As I understood it, it’s a tale about a father and son who seemingly become estranged after the son goes off to fight in a military conflict that’s somehow both modern day and reminiscent of World War II. As he recovers and re-enters society after an injury, he drowns his sorrows in alcohol and descends into despair. Then (and here’s where Moncage lost me slightly), he seems to find redemption by adopting a young boy, and eventually the two of them return to his father’s lighthouse to begin life anew – although when the game ends on the same suitcase of toys and belongings as the one you open at the start, it also implies some nightmarish cycle of families torn apart and sewn back together again after a series of horrific conflicts.
Trouble is, Moncage just doesn’t have anything interesting to say about either the father and son’s relationship, or the war that drives them apart. Its abstract puzzles are clever for cleverness’ sake rather than the story, and they rarely serve to teach you anything about the scene in question or say anything deeper about its place in the narrative (although I will say the way some objects in the bar scene are transformed into war images when viewed through a beer glass is particularly well done).

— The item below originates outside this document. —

Computed values

Formula; System; Theory; Remark; Stable charge with the Fermi level at the VBM of amorphous Al2O3 [e]; Stable charge with the Fermi level at the CBM of amorphous Al2O3 [e]
O vacancy near the amorphous Al2O3/amorphous SiO2 interface; 0.5 Å from interface 2 in a-Al2O3, coordinated by 3 Al; TASK; "one site in one model; shallow levels aren't counted; includes a wider rearrangement of the stack; a lower structure may be missing"; 2; 0.00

What’s more, the timelessness of the whole thing makes it difficult to place and contextualise in a way that might provide us with any sort of comment or criticism on its series of events. This is a place where drones, cannons, tanks and colour TV all jostle together in the same head space, and I came away wondering what I was meant to take from it all, especially after it pulled the whole son becoming the father and father becoming the son nonsense. That was just one comic book leap too far for me.
Combine that with a couple of infuriating puzzles that left me completely stumped, not to mention a hint system that’s often as patronising as it is helpful (especially when it doesn’t register which parts of the puzzle you’ve already completed), and Moncage can sometimes feel like it’s trying to be too clever for its own good. At three hours, it certainly doesn’t outstay its welcome, but its muddled story means it doesn’t stay long in the memory either. Still, if you’re in it for the love of the puzzles, then there’s definitely a lot to admire here, and I reckon the ingenuity of its kaleidoscopic cube is enough to make up for its underwhelming story. It might not be quite up there with The Room as an all-time puzzle classic, but it’s probably the closest we’ve come to a spiritual successor in quite some time.